* TASK INSTRUCTIONS
Every line of the data is to be output verbatim.

Stored records

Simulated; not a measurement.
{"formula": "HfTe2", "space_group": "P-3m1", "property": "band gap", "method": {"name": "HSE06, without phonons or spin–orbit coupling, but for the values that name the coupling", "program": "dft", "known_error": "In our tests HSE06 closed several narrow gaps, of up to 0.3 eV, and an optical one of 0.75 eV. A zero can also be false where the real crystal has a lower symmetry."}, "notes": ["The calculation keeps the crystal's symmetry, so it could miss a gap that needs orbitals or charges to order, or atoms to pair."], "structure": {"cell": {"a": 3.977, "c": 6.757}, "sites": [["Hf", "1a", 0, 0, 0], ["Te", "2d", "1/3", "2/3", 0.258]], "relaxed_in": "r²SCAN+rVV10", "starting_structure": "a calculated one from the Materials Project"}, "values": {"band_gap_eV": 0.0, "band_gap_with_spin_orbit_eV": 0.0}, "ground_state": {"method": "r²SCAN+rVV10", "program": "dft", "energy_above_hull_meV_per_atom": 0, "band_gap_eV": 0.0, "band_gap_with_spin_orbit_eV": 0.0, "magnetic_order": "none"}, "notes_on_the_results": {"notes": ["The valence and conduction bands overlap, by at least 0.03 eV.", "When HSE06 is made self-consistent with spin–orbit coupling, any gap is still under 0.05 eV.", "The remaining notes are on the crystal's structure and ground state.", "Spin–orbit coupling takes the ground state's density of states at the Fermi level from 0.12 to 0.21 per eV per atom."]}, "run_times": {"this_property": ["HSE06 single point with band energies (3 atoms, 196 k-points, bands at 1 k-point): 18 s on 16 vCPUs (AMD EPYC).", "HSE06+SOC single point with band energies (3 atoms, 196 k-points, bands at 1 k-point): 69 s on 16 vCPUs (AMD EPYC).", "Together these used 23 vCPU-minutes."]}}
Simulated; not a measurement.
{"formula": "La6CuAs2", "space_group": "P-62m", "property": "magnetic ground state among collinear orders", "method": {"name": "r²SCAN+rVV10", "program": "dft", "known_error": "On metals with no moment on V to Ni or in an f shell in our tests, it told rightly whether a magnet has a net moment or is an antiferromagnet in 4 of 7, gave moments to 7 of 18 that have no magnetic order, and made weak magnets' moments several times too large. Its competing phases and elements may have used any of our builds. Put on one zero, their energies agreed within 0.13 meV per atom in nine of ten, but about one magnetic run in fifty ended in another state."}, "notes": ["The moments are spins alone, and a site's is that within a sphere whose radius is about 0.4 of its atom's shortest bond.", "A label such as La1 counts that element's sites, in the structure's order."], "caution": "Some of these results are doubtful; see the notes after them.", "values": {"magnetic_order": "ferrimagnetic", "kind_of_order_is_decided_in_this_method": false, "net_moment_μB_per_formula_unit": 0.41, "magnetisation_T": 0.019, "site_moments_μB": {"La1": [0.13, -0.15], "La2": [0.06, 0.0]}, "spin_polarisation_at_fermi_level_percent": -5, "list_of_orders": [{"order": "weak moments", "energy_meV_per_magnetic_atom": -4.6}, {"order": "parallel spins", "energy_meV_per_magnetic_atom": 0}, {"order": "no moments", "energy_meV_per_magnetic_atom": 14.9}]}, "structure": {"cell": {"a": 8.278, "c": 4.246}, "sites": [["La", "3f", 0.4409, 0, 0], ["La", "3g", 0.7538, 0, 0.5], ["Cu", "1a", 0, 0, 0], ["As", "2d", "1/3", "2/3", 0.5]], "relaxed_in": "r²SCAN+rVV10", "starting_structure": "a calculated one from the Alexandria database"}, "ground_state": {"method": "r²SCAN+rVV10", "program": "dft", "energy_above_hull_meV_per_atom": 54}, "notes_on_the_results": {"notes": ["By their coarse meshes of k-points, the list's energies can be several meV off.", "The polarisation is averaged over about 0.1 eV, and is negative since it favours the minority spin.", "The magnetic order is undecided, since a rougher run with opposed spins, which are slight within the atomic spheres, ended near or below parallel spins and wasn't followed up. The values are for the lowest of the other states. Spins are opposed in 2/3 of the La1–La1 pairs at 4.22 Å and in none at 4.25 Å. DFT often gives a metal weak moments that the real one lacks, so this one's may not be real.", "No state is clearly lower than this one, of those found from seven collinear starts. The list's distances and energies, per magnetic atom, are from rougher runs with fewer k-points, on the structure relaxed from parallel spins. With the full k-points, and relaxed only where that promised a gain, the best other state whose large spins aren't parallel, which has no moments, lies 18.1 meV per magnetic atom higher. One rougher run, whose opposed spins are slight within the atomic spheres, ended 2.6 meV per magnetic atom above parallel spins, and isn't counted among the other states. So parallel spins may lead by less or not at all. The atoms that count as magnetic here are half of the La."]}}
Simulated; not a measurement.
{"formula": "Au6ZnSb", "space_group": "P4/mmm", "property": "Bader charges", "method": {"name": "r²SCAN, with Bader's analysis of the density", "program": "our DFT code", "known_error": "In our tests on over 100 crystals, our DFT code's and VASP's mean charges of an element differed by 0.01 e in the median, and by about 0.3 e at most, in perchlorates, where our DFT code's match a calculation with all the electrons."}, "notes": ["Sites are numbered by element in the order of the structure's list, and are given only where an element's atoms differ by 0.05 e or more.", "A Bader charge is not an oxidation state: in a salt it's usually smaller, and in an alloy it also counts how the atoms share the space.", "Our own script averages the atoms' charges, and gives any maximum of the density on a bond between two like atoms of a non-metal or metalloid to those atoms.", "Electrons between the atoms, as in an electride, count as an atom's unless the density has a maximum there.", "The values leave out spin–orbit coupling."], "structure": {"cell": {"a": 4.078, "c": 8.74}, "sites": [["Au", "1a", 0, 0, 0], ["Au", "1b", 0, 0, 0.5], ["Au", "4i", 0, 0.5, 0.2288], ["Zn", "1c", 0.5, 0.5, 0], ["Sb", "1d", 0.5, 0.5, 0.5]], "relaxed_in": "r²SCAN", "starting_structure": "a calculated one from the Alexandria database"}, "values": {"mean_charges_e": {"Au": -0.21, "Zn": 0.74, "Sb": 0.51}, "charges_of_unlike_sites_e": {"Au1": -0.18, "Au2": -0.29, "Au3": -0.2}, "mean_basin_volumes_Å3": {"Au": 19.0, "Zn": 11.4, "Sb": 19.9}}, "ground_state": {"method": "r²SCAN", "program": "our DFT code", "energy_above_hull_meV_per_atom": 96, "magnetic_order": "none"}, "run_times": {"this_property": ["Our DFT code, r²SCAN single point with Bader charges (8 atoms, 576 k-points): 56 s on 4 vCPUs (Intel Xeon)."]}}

* OUTPUT OF THE EXERCISE
Simulated; not a measurement.
{"formula": "HfTe2", "space_group": "P-3m1", "property": "band gap", "method": {"name": "HSE06, without phonons or spin–orbit coupling, but for the values that name the coupling", "program": "dft", "known_error": "In our tests HSE06 closed several narrow gaps, of up to 0.3 eV, and an optical one of 0.75 eV. A zero can also be false where the real crystal has a lower symmetry."}, "notes": ["The calculation keeps the crystal's symmetry, so it could miss a gap that needs orbitals or charges to order, or atoms to pair."], "structure": {"cell": {"a": 3.977, "c": 6.757}, "sites": [["Hf", "1a", 0, 0, 0], ["Te", "2d", "1/3", "2/3", 0.258]], "relaxed_in": "r²SCAN+rVV10", "starting_structure": "a calculated one from the Materials Project"}, "values": {"band_gap_eV": 0.0, "band_gap_with_spin_orbit_eV": 0.0}, "ground_state": {"method": "r²SCAN+rVV10", "program": "dft", "energy_above_hull_meV_per_atom": 0, "band_gap_eV": 0.0, "band_gap_with_spin_orbit_eV": 0.0, "magnetic_order": "none"}, "notes_on_the_results": {"notes": ["The valence and conduction bands overlap, by at least 0.03 eV.", "When HSE06 is made self-consistent with spin–orbit coupling, any gap is still under 0.05 eV.", "The remaining notes are on the crystal's structure and ground state.", "Spin–orbit coupling takes the ground state's density of states at the Fermi level from 0.12 to 0.21 per eV per atom."]}, "run_times": {"this_property": ["HSE06 single point with band energies (3 atoms, 196 k-points, bands at 1 k-point): 18 s on 16 vCPUs (AMD EPYC).", "HSE06+SOC single point with band energies (3 atoms, 196 k-points, bands at 1 k-point): 69 s on 16 vCPUs (AMD EPYC).", "Together these used 23 vCPU-minutes."]}}
Simulated; not a measurement.
{"formula": "La6CuAs2", "space_group": "P-62m", "property": "magnetic ground state among collinear orders", "method": {"name": "r²SCAN+rVV10", "program": "dft", "known_error": "On metals with no moment on V to Ni or in an f shell in our tests, it told rightly whether a magnet has a net moment or is an antiferromagnet in 4 of 7, gave moments to 7 of 18 that have no magnetic order, and made weak magnets' moments several times too large. Its competing phases and elements may have used any of our builds. Put on one zero, their energies agreed within 0.13 meV per atom in nine of ten, but about one magnetic run in fifty ended in another state."}, "notes": ["The moments are spins alone, and a site's is that within a sphere whose radius is about 0.4 of its atom's shortest bond.", "A label such as La1 counts that element's sites, in the structure's order."], "caution": "Some of these results are doubtful; see the notes after them.", "values": {"magnetic_order": "ferrimagnetic", "kind_of_order_is_decided_in_this_method": false, "net_moment_μB_per_formula_unit": 0.41, "magnetisation_T": 0.019, "site_moments_μB": {"La1": [0.13, -0.15], "La2": [0.06, 0.0]}, "spin_polarisation_at_fermi_level_percent": -5, "list_of_orders": [{"order": "weak moments", "energy_meV_per_magnetic_atom": -4.6}, {"order": "parallel spins", "energy_meV_per_magnetic_atom": 0}, {"order": "no moments", "energy_meV_per_magnetic_atom": 14.9}]}, "structure": {"cell": {"a": 8.278, "c": 4.246}, "sites": [["La", "3f", 0.4409, 0, 0], ["La", "3g", 0.7538, 0, 0.5], ["Cu", "1a", 0, 0, 0], ["As", "2d", "1/3", "2/3", 0.5]], "relaxed_in": "r²SCAN+rVV10", "starting_structure": "a calculated one from the Alexandria database"}, "ground_state": {"method": "r²SCAN+rVV10", "program": "dft", "energy_above_hull_meV_per_atom": 54}, "notes_on_the_results": {"notes": ["By their coarse meshes of k-points, the list's energies can be several meV off.", "The polarisation is averaged over about 0.1 eV, and is negative since it favours the minority spin.", "The magnetic order is undecided, since a rougher run with opposed spins, which are slight within the atomic spheres, ended near or below parallel spins and wasn't followed up. The values are for the lowest of the other states. Spins are opposed in 2/3 of the La1–La1 pairs at 4.22 Å and in none at 4.25 Å. DFT often gives a metal weak moments that the real one lacks, so this one's may not be real.", "No state is clearly lower than this one, of those found from seven collinear starts. The list's distances and energies, per magnetic atom, are from rougher runs with fewer k-points, on the structure relaxed from parallel spins. With the full k-points, and relaxed only where that promised a gain, the best other state whose large spins aren't parallel, which has no moments, lies 18.1 meV per magnetic atom higher. One rougher run, whose opposed spins are slight within the atomic spheres, ended 2.6 meV per magnetic atom above parallel spins, and isn't counted among the other states. So parallel spins may lead by less or not at all. The atoms that count as magnetic here are half of the La."]}}
Simulated; not a measurement.
{"formula": "Au6ZnSb", "space_group": "P4/mmm", "property": "Bader charges", "method": {"name": "r²SCAN, with Bader's analysis of the density", "program": "our DFT code", "known_error": "In our tests on over 100 crystals, our DFT code's and VASP's mean charges of an element differed by 0.01 e in the median, and by about 0.3 e at most, in perchlorates, where our DFT code's match a calculation with all the electrons."}, "notes": ["Sites are numbered by element in the order of the structure's list, and are given only where an element's atoms differ by 0.05 e or more.", "A Bader charge is not an oxidation state: in a salt it's usually smaller, and in an alloy it also counts how the atoms share the space.", "Our own script averages the atoms' charges, and gives any maximum of the density on a bond between two like atoms of a non-metal or metalloid to those atoms.", "Electrons between the atoms, as in an electride, count as an atom's unless the density has a maximum there.", "The values leave out spin–orbit coupling."], "structure": {"cell": {"a": 4.078, "c": 8.74}, "sites": [["Au", "1a", 0, 0, 0], ["Au", "1b", 0, 0, 0.5], ["Au", "4i", 0, 0.5, 0.2288], ["Zn", "1c", 0.5, 0.5, 0], ["Sb", "1d", 0.5, 0.5, 0.5]], "relaxed_in": "r²SCAN", "starting_structure": "a calculated one from the Alexandria database"}, "values": {"mean_charges_e": {"Au": -0.21, "Zn": 0.74, "Sb": 0.51}, "charges_of_unlike_sites_e": {"Au1": -0.18, "Au2": -0.29, "Au3": -0.2}, "mean_basin_volumes_Å3": {"Au": 19.0, "Zn": 11.4, "Sb": 19.9}}, "ground_state": {"method": "r²SCAN", "program": "our DFT code", "energy_above_hull_meV_per_atom": 96, "magnetic_order": "none"}, "run_times": {"this_property": ["Our DFT code, r²SCAN single point with Bader charges (8 atoms, 576 k-points): 56 s on 4 vCPUs (Intel Xeon)."]}}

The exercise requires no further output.